Happy Monday! A warm welcome to Thomas Dorsey, the Dispatch summer intern who—after an intense series of trial-by-fire tasks designed to assess his wits, pain tolerance, and daring—has been assigned to our Dispatch Politics newsletter for the summer.
Up to Speed
- The Washington Post reported last week that former President Donald Trump rejected proposals from his lawyers late last year to cooperate more fully with the Justice Department in the hope of preventing the matter from intensifying to the point of last week’s indictment. Instead, Trump relied on strategic advice from Tom Fitton, the activist who runs the conservative group Judicial Watch, who argued Trump had a legal right to keep the documents the Justice Department wanted.

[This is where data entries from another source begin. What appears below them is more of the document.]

compound, space group, case, functional, remark, result
CuAl2O4H, R-3m, -, r²SCAN+U, -, mean surface energy of the equilibrium shape 0.90 J/m²; share of the equilibrium shape on its main form of face 41 %; flatness of the equilibrium shape 1.58; elongation of the equilibrium shape 1; sphericity of the equilibrium shape 0.83; formation energy of a 5 nm particle -2.389 eV per atom
Be4TeS3, Pmn21, -, a search for surface states (r²SCAN), may differ on a face or cut of like energy, theoretical part of the gap that surface states fill 0.34 eV; theoretical reach of filled surface states into the gap 0.16 eV; theoretical reach of empty surface states into the gap 0.18 eV
Zr3Pb2C2, R-3m, -, r²SCAN, -, energy above competing phases 80 meV/atom; states at Fermi level 0.30 per eV per atom
Mn3Al4Cr2O12, I4_1/amd, -, r²SCAN, -, density 4.46 g/cm³; energy above competing phases 1 meV/atom; cohesive energy 5.84 eV/atom
Sc4Os3In, Cmmm, (120) facet, r²SCAN, -, work function 3.96 eV
Cd3BeTe4, P6_3mc, -, r²SCAN+rVV10, -, magnetic moment 0.00 μB/atom
BiGa(BO3)2, R-3, -, HSE06, -, magnetic moment 0.00 μB/atom
RbCuGeS3, C2/c, -, r²SCAN, -, formation energy -0.77 eV/atom
UNbB2, Cmcm, -, r²SCAN, -, theoretical band gap 0.00 eV
K2NbO3F, I4mm, -, HSE06, -, theoretical band gap 3.08 eV
Ba8Zr3Ta4O24, P-3m1, -, r²SCAN, -, volume 14.6 Å³/atom
Nb2BC, Cmcm, (010) surface, r²SCAN, "on the Nb side of (010), with the saddle 0.84 eV below the gas", barrier to splitting gaseous H2O in r2SCAN 0.00 eV
Y4HfNb2O12, C2/m, "gap: HSE06, wavelength: 589, thickness: 500", r²SCAN, -, theoretical Kane energy of the transition across the least direct gap 0.00 eV
Sc5Pt26Te10, P2/m, -, r²SCAN, -, flatness of the equilibrium shape 8.41; share of the equilibrium shape on its main form of face 82 %; mean surface energy of the equilibrium shape 0.30 J/m²; sphericity of the equilibrium shape 0.48
Cu3As, P63cm, -, r²SCAN, -, bulk modulus 119 GPa
Ni6Pd5Ge6, I4/mmm, -, r²SCAN, -, volume 14.0 Å³/atom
1. Sc<sub>3</sub>YS<sub>4</sub> (Pm-3m): PET-OMAD-S (machine-learned potential) shear modulus (VRH average) 51.94 GPa, VRH-averaged elastic modulus E 133.6 GPa, Γ-point frequency of the computational cell's topmost phonon branch 377.0 cm^-1, E<sub>mix</sub> (ref. YS and ScS, both Fm-3m) 32.54 meV/atom, Poisson's ratio ν<sub>H</sub> in the Hill approximation 0.286, speed of sound (longitudinal, polycrystalline) 6.535 km/s
2. CaLiP (P6<sub>3</sub>/mmc): MACE-MPA-0 (machine-learned potential) B<sub>0</sub> 46 GPa
3. L12 Co<sub>3</sub>Pt: WC B<sub>0</sub> 249 GPa
4. Hf<sub>2</sub>C (R-3m): DFT (r2SCAN) (remark: doubtful: two programs disagree under PBEsol) cell volume per atom 16.3 Å^3/atom
5. Ir<sub>2</sub>CaSiGe (I4mm): PET-OMat-S (machine-learned potential) second-order elastic constant C<sub>44</sub> 64.98 GPa, Poisson's ratio ν<sub>H</sub> in the Hill approximation 0.252, speed of sound (longitudinal, polycrystalline) 4.781 km/s, aggregate shear-wave velocity V<sub>S</sub> 2.752 km/s, θ<sub>D</sub> from elastic constants 349.6 K
6. La3ZrO (Pm-3m): DFT (r2SCAN) λ 0.694, electron mean free path (EMFP) at room temperature 2.866 nm
7. SnHgAg<sub>2</sub>S<sub>2</sub>Se<sub>2</sub> (Fmm2): PET-OMat-S (machine-learned potential) (remark: without LO-TO splitting) maximum zone-center phonon frequency (no LO-TO splitting) 288 cm^-1
8. InBa<sub>2</sub>O<sub>3</sub>F (P4/nmm), +2% biaxial strain parallel to (001): DFT (r2SCAN) E(ε) − E(0) 6.621 meV/atom, avg. in-plane stress (+ = tension) 2.957 GPa
9. In<sub>2</sub>La<sub>4</sub>CaSrN<sub>2</sub> (I4/mmm): DFT (PBEsol) cell volume per atom 25.8 Å^3/atom
10. In<sub>2</sub>Pt<sub>2</sub>CdMg (P-4m2), -1% biaxial strain parallel to (001): DFT-LDA electronic density of states near the Fermi level (within about 0.2 eV) 0.406 states/eV per atom
11. Cu<sub>3</sub>Au (Pmmm): EAM (force field) B<sub>0</sub> 119 GPa; vs lab value: Cu3Au (Pm-3m): bulk modulus 152 GPa
12. GaAg<sub>2</sub>BS<sub>4</sub> (I-4): PET-OMAD-S (machine-learned potential) shear modulus (VRH average) 22.10 GPa, VRH-averaged elastic modulus E 60.84 GPa, second-order elastic constant C<sub>11</sub> 111.9 GPa, second-order elastic constant C<sub>12</sub> 73.12 GPa, second-order elastic constant C<sub>13</sub> 69.75 GPa, second-order elastic constant C<sub>33</sub> 95.00 GPa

- In a Wall Street Journal op-ed last week, Judicial Watch attorney Michael Bekesha laid out Fitton’s argument: “The Presidential Records Act allows the president to decide what records to return and what records to keep at the end of his presidency.” As evidence, Bekesha pointed back to a case he and Judicial Watch lost in 2012, when they sued the government to attempt to recover presidential records from former President Bill Clinton—audiotapes made during meetings with between Clinton and a historian that included recordings of official White House business—that they argued Clinton had improperly designated as personal. Judge Amy Berman Jackson ruled that it was the president’s prerogative to choose what subset of official presidential records he was designating as personal.

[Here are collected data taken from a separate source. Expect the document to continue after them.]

Simulation summary

## TaMnIr2 [Pmmm], at 2 GPa
MGGAC results
remark: not the ground state; doubtful: the run may have ended in a false, metastable or unconverged electronic or spin state
N(E) within ~0.4 eV of E<sub>F</sub>: 0.637 states/eV per atom
degree of spin polarisation around E<sub>F</sub>: 2.14 %
largest atomic spin magnetic moment: 3.304 μ_B

## V<sub>3</sub>InO<sub>7</sub> [P2<sub>1</sub>/m]
PBE+U results
largest atomic spin magnetic moment: 1.880 μ_B

## Na<sub>2</sub>AlCoO<sub>4</sub> [P2/m]
PBEsol results
enthalpy of formation: -2.01 eV/atom

## RuCo<sub>8</sub> [I4/mmm]
MACE-MPA-0 (machine-learned potential) results
enthalpy of formation: 0.08 eV/atom

## BiTe (bismuth monotelluride) [P6<sub>3</sub>/mmc]
OFR2 results
average v<sub>F</sub>: 4.644 10⁵ m/s

## Co<sub>5</sub>Fe [Cmmm]
PBEsol+SOC results
net spin moment: 1.78 Bohr magnetons per atom

## CaGeTe<sub>2</sub> [P4/mmm]
PBEsol results
atomic volume: 28.6 A^3/atom

## NaFeSb2O6 [R3], on the lattice of NaFeBi2O6
HSE06 results
net spin moment: 0.50 Bohr magnetons per atom

## AlGa<sub>4</sub>NP<sub>4</sub> [P1], -2.4% biaxial strain in (001), no Poisson relaxation
AK13 results
reciprocal of the direction-averaged inverse hole effective mass: 0.477 m_e

## NbMoSeTe<sub>3</sub> [P-6m2], -2.25% [1-100] uniaxial strain
vdW-DF-cx results
N(E) within ~0.4 eV of E<sub>F</sub>: 0.564 states/eV per atom

## Zn<sub>3</sub>PdGa<sub>2</sub>Al<sub>3</sub> [P-62m]
PET-MAD-S 1.6 (machine-learned potential) results
atomic volume: 15.9 A^3/atom

## MgScIr<sub>4</sub> [F-43m], uniaxial strain ∥ [111]: +1%, transverse dimensions constant
HSE06 results
theoretical bandgap energy: 0.00 eV

## C<sub>7</sub>H<sub>8</sub>S [P2<sub>1</sub>]
r2SCAN+D3(BJ) results
length of lattice vector a: 5.492 angstrom
length of lattice vector b: 4.827 angstrom
length of lattice vector c: 12.44 angstrom
volumetric mass density: 1.260 g/cm^3
mean nearest-neighbor separation: 1.137 angstrom
angle between the a and c axes of the conventional cell: 96.94 °

## MnFe2PdNi2 [Pmmm]
PBEsol+DMFT results
largest local d moment surviving at long times in the paramagnet: 3.133 μ_B
largest equal-time local magnetic moment of any d shell: 3.401 μ_B

## Cr<sub>4</sub>BC [I422], biaxially strained by -0.8% in the (001) plane
M11-L results
N(E) within ~0.2 eV of E<sub>F</sub>: 0.738 states/eV per atom

## BaCaSn<sub>2</sub>O<sub>6</sub> [P4/mmm]
r2SCAN results
enthalpy of formation: -2.43 eV/atom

r2SCAN on r2SCAN+rVV10 geometries run on unsupported (111) nanosheet comprising 2 cationic layers of m-Hf0.5Zr0.5O2 (P21/c), Hf and Zr in alternate planes, bare (remark: not checked against measurements) finished: surface energy (mean of both faces) = 1.4 J/m2, energy relative to the bulk monoclinic (P21/c) phase = 1055.9 meV per cation, magnitude of the difference between its faces' vacuum levels = 0.02 eV
LDA on r2SCAN+rVV10 geometries run on antipolar Pbca HfO2 (010) slab in vacuum (6 cation layers), indexed on a 10.0 × 5.2 × 5.0 Å cell, in-plane lattice relaxed, with areas as cut, bare (remark: not checked against measurements) finished: surface energy (mean of both faces) = 2.0 J/m2, energy relative to the bulk monoclinic (P21/c) phase = 564.2 meV per cation, energy of the crystal that it was cut from relative to the bulk monoclinic (P21/c) phase = 28.9 meV per cation, magnitude of the difference between its faces' vacuum levels = 0.00 eV
one-shot HSE06 on r2SCAN+rVV10 orbitals and geometries run on a free-standing (001) film of 6 cation layers cut from tetragonal (P42/nmc) ZrO2, indexed on a 3.6 × 3.6 × 5.2 Å cell, at -1.5% biaxial strain, bare (remark: not checked against measurements) finished: surface energy (mean of both faces, relative to the equally strained crystal) = 1.2 J/m2, energy relative to the bulk monoclinic (P21/c) phase without strain = 442.2 meV per cation, energy of the equally strained crystal that it was cut from relative to the bulk monoclinic (P21/c) phase without strain = 117.3 meV per cation
LDA on r2SCAN+rVV10 geometries run on a free-standing (100) film of 6 cation layers cut from brookite (Pbca) TiO2, indexed on a 9.2 × 5.4 × 5.1 Å cell, with 4 H2O taken up on each face per 28 Å² cell (remark: the same calculation in r2SCAN+rVV10 missed its lab check) finished: surface energy (mean of both faces, relative to the crystal and free H2O at 0 K) = -1.8 J/m2, energy change from the bare film (per H2O taken up, negative if favorable) = -1.297 eV
PBEsol on r2SCAN+rVV10 geometries run on free-standing α-Ga2O3(01-12) thin film (corundum, R-3c, 8 cation layers), indexed on a 5.0 × 5.0 × 13.4 Å cell, with 1 H2O taken up on each face per 27 Å² cell (remark: the same calculation in r2SCAN+rVV10 missed its lab check) finished: surface energy (mean of both faces, relative to the crystal and free H2O at 0 K) = 0.6 J/m2, energy change from the bare film (per H2O taken up, negative if favorable) = -1.367 eV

Crystal	Case	Functional	Remark	E_vac − E_VBM [eV]
silver fluoride	sheet, -1% equibiaxial in-plane strain	HSE06	-	7.0
scandium chloride	sheet	r²SCAN	-	8.6
antimony trisulfide	sheet	HSE06@PBE	-	5.9
Ge2Bi2S5	sheet, constrained to the Ge2Bi2Se5 lattice	LDA	-	6.1
ordered SnSe0.5Te0.5	sheet, -1% equibiaxial in-plane strain	HSE12s	-	4.3
WSeTe	sheet	rev-vdW-DF2	-	4.7
HfSn2S6	sheet, +2.4% biaxial strain in its plane	GGA-PBEsol	-	6.7
GeBiSbTe4	sheet, +1.2% equibiaxial in-plane strain	HLE17	doubtful	6.5
Sn4Se3Te	sheet, +0.75% biaxial strain in its plane	r²SCAN	-	4.7
tin disulfide	sheet	LDA	-	6.9
TiSn3Se8	sheet, uniaxial strain of +1.5% in the sheet plane, transverse to the shortest primitive vector	MS0	-	6.0
zirconium disulfide	sheet, constrained to the SnS2 lattice	MS2	-	6.7
PbFCl	sheet	r²SCAN	-	7.6
W2MoS6	sheet	HSE06	-	6.2
InGa2TeSe2	sheet, +3% in-plane uniaxial strain perpendicular to the shortest lattice vector, other dimensions fixed	r²SCAN	doubtful	5.5
Hf3TiS8	sheet, -3% biaxial strain in its plane	r²SCAN	-	6.3
PbFI	sheet	LDA	-	6.7
BiSbSeTe2	sheet	r²SCAN	doubtful	5.8
ZrO2	sheet	r²SCAN	-	8.2
ordered As2S1.5Te1.5	sheet	r²SCAN	doubtful	6.0
ordered W0.5Mo0.5S1.5Te0.5	sheet, +3.2% equibiaxial in-plane strain	GGA-PBEsol	doubtful	5.7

- Trump, who dined with Fitton the night before his Miami arraignment last week, repeatedly shared Bekesha’s op-ed on social media over the weekend. “Indictment must be immediately withdrawn by the Injustice Department, with apology!” he wrote.
- But other legal experts say the argument is grievously flawed and unlikely to hold up in court. Former federal prosecutor Andrew McCarthy wrote at National Review last week that Judicial Watch’s argument is based on a simple but categorical misreading of the Presidential Records Act. The classified documents over which Trump has been indicted, he wrote, are agency records—records produced by the government’s intelligence agencies, to which the president has access but which he does not own. And the Presidential Records Act is explicit that agency records are not presidential records.
- Daniel Ellsberg, the whistleblower whose leaking of the Pentagon Papers revealed government dishonesty about the Vietnam War and launched the chain of events that led to the Watergate scandal and the resignation of President Richard Nixon, died this weekend at the age of 92.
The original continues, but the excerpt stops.